### WORK INSTRUCTIONS
Below is a listing. Quote from it, exactly, the lines from the one containing "GGA-PBE, doubtful: it" down to the one containing "uniaxial strain in", both ends included, and nothing else.
--- SUPPLIED DATA ---
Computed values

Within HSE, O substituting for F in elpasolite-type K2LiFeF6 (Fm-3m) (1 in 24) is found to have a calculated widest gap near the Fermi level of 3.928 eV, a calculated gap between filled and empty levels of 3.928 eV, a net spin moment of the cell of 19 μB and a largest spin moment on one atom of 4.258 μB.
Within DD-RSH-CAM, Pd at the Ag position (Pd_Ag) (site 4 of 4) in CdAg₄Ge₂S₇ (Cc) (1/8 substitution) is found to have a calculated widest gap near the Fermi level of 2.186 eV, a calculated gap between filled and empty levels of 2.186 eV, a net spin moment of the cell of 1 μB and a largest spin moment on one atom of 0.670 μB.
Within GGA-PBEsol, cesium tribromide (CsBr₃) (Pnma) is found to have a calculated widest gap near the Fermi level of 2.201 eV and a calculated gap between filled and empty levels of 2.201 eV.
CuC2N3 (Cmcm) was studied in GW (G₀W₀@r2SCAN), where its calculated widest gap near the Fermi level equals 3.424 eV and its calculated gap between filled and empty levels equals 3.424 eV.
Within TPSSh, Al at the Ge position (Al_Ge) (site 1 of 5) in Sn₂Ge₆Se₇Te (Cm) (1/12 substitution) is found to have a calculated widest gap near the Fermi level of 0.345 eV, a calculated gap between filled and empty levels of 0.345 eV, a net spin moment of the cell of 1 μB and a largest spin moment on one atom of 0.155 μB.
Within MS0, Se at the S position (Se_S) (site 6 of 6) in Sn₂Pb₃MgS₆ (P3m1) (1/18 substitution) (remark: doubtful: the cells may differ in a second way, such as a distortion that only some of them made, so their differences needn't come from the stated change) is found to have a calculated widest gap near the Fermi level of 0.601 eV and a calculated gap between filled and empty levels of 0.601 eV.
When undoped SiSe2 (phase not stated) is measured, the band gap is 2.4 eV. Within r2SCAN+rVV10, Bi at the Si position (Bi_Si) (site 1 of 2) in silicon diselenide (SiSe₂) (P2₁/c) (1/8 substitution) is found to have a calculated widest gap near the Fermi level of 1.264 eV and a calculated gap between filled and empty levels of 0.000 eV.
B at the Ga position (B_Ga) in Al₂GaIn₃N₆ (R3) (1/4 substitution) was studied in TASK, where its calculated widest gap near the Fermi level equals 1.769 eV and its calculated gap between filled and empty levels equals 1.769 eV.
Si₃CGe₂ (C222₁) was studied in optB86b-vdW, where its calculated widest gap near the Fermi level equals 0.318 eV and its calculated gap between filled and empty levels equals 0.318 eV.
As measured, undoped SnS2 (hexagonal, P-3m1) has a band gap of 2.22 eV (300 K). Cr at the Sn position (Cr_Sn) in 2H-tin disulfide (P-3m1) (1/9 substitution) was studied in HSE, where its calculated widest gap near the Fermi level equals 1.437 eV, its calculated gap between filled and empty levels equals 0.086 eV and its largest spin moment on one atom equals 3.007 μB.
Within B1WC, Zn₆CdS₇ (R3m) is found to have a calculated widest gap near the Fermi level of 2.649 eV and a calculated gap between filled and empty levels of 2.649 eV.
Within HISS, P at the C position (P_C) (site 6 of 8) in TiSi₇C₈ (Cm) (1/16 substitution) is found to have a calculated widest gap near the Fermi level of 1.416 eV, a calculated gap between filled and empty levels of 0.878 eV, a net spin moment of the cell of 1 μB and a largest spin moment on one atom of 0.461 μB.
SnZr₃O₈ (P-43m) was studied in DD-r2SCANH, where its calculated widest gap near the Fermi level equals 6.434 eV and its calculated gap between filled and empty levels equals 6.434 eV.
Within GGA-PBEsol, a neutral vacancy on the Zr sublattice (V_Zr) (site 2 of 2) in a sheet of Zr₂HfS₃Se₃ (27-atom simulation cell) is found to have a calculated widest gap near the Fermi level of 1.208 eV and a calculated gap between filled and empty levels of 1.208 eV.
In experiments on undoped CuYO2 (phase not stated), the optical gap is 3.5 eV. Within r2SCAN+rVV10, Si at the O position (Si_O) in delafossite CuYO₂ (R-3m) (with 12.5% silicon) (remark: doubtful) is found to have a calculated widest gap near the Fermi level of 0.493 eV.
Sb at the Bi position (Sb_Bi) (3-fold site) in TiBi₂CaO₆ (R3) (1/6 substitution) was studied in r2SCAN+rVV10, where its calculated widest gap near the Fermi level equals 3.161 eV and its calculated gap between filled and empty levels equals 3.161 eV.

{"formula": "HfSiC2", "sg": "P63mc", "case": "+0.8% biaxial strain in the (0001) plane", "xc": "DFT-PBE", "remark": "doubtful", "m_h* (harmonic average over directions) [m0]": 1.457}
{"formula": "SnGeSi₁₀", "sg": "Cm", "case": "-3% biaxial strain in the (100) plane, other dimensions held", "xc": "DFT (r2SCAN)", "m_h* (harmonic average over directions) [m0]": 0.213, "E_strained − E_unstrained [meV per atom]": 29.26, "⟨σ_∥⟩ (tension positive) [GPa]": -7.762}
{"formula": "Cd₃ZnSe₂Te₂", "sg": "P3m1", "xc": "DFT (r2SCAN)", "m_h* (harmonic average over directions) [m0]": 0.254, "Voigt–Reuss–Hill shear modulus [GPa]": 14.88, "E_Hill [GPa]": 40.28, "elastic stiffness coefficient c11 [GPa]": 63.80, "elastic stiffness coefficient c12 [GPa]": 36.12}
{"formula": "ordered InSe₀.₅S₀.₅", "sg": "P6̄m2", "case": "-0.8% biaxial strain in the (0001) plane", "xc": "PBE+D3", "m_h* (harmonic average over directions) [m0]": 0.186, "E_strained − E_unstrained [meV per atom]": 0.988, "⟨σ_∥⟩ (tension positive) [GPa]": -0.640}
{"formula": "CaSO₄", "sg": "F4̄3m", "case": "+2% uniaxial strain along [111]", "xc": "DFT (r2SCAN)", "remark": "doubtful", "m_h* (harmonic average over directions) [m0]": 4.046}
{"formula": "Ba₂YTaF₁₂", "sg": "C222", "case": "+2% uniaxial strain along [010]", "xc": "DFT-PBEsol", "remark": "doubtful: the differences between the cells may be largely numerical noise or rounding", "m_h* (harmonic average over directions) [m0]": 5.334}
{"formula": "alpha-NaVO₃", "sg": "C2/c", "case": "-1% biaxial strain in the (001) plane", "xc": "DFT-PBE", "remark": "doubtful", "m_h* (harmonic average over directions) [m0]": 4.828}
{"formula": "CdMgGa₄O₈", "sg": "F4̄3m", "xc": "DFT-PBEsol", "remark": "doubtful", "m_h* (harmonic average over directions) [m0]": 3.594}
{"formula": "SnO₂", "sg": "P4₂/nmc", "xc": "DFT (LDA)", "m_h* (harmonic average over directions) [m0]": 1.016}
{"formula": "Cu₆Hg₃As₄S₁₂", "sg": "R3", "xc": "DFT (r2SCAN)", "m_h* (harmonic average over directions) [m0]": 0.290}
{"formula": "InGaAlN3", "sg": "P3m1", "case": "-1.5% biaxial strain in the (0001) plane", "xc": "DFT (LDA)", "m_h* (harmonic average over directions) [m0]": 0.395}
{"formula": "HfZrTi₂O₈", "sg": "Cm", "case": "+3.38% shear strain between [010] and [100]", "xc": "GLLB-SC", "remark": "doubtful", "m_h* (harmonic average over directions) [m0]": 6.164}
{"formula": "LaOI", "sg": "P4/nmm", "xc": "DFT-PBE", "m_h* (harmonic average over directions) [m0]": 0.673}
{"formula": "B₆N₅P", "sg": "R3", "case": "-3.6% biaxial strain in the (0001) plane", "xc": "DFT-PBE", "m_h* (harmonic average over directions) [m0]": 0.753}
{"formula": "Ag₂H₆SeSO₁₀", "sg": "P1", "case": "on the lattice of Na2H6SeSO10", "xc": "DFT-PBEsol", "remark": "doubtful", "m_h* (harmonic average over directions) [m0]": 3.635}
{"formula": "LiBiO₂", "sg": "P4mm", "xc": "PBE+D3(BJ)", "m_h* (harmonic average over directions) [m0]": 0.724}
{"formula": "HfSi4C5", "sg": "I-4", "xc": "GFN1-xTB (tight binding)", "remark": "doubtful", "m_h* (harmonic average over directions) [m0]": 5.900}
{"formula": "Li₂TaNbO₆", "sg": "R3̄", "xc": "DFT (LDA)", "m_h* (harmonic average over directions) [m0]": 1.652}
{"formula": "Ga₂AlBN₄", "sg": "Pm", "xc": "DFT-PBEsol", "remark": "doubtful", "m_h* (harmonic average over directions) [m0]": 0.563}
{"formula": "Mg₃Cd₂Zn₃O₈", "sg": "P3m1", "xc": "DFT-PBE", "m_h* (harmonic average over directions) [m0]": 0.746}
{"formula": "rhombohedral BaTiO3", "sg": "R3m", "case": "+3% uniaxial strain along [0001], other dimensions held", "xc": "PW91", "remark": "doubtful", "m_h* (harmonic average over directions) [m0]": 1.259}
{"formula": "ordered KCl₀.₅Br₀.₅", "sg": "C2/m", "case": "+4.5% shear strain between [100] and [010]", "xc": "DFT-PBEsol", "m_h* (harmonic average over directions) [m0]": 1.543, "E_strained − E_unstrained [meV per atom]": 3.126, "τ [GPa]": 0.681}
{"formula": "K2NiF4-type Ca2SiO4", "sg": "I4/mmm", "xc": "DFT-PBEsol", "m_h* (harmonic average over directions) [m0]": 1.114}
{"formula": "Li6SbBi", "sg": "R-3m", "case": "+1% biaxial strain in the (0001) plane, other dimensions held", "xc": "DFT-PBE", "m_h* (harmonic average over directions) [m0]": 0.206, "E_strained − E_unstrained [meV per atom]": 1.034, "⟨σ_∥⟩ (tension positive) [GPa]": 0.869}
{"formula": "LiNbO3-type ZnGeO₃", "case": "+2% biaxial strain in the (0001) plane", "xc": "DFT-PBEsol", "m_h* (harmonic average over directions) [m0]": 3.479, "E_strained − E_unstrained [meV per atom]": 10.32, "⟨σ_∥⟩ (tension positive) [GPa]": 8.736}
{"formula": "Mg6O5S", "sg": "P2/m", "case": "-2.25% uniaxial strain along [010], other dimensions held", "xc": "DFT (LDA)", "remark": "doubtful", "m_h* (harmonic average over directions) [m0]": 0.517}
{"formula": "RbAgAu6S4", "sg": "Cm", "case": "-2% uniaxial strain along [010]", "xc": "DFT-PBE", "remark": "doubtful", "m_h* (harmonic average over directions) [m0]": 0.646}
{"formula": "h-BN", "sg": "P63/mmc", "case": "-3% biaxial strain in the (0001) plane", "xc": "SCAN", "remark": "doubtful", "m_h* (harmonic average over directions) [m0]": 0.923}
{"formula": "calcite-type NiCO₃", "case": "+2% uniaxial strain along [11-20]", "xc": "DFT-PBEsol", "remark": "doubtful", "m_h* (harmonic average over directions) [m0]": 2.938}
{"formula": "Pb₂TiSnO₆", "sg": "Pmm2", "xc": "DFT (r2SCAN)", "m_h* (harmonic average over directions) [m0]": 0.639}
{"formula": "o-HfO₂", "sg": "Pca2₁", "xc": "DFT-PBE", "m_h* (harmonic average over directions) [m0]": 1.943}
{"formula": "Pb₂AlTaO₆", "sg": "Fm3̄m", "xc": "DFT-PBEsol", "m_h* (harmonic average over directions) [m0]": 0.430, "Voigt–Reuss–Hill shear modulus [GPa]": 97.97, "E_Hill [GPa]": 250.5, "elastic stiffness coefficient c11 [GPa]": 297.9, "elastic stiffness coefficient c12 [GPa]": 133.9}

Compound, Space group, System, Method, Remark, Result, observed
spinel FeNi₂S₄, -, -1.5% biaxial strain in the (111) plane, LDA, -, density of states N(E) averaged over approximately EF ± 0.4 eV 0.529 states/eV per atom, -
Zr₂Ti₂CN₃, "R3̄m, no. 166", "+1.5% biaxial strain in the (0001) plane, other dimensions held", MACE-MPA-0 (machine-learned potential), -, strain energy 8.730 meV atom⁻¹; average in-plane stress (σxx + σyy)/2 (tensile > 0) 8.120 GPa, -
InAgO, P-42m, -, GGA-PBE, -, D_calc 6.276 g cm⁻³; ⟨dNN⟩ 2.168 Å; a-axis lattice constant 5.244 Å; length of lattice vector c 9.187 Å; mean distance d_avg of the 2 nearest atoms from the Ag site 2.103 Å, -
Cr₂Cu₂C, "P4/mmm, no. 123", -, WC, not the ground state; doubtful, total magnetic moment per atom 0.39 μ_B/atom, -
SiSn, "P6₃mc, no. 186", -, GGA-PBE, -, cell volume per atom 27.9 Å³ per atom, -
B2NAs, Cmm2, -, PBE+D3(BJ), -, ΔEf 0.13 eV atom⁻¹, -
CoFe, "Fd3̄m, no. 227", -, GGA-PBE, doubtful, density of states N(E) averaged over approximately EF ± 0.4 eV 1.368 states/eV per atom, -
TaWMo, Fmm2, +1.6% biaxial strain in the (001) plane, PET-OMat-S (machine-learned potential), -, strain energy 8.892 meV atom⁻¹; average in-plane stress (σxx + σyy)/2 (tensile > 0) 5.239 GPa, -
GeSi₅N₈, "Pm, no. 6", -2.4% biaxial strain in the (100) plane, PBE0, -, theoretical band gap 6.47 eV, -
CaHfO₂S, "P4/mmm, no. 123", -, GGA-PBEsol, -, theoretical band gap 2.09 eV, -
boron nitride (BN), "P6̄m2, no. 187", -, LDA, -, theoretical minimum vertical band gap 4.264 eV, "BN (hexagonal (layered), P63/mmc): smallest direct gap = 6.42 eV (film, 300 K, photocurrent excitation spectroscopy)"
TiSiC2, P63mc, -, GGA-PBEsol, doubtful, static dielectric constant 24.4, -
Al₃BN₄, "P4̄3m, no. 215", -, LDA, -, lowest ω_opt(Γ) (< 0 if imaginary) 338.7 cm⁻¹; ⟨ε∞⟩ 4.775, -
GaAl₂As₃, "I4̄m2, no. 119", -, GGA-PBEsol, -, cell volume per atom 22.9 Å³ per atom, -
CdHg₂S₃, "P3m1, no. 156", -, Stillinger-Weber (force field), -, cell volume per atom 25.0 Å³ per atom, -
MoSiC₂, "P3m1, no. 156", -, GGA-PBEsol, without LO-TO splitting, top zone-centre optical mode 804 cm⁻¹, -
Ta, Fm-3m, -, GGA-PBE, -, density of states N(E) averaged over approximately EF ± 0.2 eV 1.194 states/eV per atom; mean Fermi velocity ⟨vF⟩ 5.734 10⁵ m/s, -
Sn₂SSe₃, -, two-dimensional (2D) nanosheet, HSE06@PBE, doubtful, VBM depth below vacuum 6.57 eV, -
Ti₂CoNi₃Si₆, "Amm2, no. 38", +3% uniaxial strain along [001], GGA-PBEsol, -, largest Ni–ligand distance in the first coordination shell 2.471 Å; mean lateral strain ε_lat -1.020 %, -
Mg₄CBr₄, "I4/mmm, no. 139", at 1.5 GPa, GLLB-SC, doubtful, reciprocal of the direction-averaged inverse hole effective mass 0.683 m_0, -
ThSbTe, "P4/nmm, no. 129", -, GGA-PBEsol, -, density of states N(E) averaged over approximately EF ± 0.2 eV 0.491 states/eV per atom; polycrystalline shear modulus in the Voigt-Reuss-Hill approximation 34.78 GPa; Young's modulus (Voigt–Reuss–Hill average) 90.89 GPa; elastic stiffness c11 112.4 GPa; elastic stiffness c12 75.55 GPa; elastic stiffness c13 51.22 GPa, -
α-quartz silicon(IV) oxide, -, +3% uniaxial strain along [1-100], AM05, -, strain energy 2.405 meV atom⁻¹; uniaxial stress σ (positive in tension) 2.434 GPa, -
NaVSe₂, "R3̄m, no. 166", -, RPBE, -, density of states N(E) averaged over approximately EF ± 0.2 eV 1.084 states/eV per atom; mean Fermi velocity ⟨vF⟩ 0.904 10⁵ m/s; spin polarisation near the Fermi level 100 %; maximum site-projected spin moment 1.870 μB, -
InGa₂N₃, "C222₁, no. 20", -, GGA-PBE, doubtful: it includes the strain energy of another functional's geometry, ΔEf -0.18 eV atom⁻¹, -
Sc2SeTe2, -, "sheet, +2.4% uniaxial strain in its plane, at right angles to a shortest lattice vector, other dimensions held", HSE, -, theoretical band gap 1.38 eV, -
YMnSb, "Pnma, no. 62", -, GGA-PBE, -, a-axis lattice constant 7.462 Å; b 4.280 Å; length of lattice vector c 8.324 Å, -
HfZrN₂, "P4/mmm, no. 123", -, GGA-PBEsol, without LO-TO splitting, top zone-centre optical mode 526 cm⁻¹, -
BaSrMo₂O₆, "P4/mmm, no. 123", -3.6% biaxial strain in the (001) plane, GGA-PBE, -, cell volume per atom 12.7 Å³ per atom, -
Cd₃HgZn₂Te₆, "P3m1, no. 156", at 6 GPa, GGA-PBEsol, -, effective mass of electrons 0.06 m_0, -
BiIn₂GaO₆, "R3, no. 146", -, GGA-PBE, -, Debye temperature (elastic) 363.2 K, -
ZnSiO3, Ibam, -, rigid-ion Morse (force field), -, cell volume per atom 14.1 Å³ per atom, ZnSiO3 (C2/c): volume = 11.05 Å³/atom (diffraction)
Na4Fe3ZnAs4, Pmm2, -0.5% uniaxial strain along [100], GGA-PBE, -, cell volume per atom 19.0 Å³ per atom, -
---
### OUTPUT FOR THIS EXERCISE
InGa₂N₃, "C222₁, no. 20", -, GGA-PBE, doubtful: it includes the strain energy of another functional's geometry, ΔEf -0.18 eV atom⁻¹, -
Sc2SeTe2, -, "sheet, +2.4% uniaxial strain in its plane, at right angles to a shortest lattice vector, other dimensions held", HSE, -, theoretical band gap 1.38 eV, -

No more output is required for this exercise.